• _REQUIRED WORK_:
Copy out all lines from the entries below in which "number" occurs.

Collected data
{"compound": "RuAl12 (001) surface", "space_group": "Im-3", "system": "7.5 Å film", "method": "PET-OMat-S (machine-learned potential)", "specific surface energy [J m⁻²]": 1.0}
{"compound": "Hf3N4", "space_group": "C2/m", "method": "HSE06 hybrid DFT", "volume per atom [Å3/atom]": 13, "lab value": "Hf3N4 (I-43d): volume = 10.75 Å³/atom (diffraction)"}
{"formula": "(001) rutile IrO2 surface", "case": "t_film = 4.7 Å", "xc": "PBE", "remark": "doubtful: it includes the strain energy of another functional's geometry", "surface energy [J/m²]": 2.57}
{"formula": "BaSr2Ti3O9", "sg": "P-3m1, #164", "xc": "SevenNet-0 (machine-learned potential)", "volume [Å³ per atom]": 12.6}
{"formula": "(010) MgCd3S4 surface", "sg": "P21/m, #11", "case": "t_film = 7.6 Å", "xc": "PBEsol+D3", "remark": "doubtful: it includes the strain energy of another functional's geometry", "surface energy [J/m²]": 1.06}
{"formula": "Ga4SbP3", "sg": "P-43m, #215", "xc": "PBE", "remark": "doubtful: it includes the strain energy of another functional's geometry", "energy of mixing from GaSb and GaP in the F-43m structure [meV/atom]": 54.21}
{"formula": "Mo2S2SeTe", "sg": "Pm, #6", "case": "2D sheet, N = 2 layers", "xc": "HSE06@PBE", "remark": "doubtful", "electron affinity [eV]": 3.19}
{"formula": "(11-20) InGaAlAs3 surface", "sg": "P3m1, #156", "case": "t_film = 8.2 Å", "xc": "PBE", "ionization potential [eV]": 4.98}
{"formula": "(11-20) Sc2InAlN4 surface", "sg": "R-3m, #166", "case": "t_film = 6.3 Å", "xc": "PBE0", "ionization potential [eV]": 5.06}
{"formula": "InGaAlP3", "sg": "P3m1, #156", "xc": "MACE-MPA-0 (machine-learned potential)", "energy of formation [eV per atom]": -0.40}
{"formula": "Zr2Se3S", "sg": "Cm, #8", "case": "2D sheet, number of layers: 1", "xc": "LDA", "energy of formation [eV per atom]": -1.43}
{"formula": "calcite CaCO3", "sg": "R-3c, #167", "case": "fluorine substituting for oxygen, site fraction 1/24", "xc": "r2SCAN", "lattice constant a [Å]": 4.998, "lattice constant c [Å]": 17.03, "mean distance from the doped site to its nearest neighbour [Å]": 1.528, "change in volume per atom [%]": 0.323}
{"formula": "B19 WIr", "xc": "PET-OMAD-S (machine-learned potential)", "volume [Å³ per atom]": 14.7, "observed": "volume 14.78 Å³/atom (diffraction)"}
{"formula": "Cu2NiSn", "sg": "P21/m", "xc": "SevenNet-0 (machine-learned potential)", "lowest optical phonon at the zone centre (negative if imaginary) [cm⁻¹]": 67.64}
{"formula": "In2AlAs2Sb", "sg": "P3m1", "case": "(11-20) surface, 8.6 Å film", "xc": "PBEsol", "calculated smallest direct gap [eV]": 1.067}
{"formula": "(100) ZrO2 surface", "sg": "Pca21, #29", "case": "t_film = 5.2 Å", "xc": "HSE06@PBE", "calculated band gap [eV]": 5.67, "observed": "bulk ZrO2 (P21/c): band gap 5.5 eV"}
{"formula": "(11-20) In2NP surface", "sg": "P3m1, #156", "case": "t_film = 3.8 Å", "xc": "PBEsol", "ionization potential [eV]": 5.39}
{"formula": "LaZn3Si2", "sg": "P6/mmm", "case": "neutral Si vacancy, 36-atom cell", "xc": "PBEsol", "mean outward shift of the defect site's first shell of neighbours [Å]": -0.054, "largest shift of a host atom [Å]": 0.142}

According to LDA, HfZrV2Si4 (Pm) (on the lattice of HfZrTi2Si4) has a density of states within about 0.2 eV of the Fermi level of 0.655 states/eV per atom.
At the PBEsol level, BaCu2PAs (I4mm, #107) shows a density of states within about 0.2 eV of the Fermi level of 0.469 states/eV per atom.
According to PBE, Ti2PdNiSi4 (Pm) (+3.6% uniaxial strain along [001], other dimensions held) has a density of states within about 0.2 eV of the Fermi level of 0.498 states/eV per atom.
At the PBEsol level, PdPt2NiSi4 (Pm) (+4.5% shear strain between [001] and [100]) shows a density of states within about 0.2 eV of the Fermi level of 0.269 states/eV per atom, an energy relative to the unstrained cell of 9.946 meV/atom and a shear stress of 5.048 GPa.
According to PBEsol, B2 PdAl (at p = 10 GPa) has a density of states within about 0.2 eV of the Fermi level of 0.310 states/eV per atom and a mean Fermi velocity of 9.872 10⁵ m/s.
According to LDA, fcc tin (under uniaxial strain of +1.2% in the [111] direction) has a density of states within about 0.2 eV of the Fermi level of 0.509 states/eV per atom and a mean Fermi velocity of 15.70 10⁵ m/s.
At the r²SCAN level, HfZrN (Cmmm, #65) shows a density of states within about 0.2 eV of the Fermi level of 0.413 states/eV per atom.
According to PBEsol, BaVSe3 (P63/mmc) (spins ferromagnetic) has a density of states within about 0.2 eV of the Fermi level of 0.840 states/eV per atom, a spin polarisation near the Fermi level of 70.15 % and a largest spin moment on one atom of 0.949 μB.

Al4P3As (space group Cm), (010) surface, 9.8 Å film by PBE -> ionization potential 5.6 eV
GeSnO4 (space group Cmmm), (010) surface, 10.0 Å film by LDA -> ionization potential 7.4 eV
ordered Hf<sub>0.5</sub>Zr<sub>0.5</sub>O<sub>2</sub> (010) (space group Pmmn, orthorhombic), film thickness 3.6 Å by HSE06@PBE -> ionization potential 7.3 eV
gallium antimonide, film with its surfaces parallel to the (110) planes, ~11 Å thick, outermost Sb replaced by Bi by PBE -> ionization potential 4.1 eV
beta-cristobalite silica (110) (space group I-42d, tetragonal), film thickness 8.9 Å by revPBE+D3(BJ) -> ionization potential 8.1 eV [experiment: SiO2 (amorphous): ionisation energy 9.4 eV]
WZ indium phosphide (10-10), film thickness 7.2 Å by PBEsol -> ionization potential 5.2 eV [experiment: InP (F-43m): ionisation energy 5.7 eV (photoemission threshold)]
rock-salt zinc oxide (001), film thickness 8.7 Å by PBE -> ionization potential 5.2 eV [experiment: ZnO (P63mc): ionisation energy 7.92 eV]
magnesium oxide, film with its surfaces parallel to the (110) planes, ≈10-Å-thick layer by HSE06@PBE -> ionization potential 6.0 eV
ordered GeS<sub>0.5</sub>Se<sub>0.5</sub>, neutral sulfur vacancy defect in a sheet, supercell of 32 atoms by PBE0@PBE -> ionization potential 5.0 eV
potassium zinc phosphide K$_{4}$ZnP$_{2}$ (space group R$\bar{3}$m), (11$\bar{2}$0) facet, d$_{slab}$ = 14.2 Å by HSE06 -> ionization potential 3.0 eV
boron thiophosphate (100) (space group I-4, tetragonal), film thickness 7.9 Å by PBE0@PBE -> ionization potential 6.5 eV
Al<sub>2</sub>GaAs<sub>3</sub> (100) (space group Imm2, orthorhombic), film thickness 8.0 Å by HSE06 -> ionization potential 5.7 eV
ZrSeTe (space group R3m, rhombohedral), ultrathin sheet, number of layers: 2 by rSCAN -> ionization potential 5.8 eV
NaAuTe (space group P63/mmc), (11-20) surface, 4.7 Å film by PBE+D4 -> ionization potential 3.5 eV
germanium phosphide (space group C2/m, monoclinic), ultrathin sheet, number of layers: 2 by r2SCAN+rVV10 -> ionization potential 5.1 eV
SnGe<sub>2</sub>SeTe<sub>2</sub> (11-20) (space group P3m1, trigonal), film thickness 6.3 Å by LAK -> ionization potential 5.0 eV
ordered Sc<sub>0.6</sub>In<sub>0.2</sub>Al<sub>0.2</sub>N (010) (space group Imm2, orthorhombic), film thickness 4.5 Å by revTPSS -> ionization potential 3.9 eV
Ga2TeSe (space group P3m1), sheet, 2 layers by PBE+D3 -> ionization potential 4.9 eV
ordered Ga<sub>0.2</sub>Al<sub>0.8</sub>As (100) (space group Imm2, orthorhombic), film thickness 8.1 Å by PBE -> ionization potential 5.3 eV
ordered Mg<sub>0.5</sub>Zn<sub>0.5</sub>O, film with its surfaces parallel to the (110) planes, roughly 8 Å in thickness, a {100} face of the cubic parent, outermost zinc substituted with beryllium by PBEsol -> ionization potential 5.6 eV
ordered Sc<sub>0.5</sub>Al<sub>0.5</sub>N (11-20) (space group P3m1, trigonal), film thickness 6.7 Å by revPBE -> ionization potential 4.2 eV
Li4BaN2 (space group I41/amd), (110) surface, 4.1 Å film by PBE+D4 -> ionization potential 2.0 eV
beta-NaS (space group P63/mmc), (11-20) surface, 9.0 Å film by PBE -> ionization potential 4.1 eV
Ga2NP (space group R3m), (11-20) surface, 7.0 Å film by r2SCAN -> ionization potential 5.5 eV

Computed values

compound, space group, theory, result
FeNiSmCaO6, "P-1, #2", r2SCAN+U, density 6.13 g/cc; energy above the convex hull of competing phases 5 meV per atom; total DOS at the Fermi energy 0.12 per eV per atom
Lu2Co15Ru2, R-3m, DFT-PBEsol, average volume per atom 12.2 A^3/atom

• _OUTPUT_:
{"formula": "Zr2Se3S", "sg": "Cm, #8", "case": "2D sheet, number of layers: 1", "xc": "LDA", "energy of formation [eV per atom]": -1.43}
ZrSeTe (space group R3m, rhombohedral), ultrathin sheet, number of layers: 2 by rSCAN -> ionization potential 5.8 eV
germanium phosphide (space group C2/m, monoclinic), ultrathin sheet, number of layers: 2 by r2SCAN+rVV10 -> ionization potential 5.1 eV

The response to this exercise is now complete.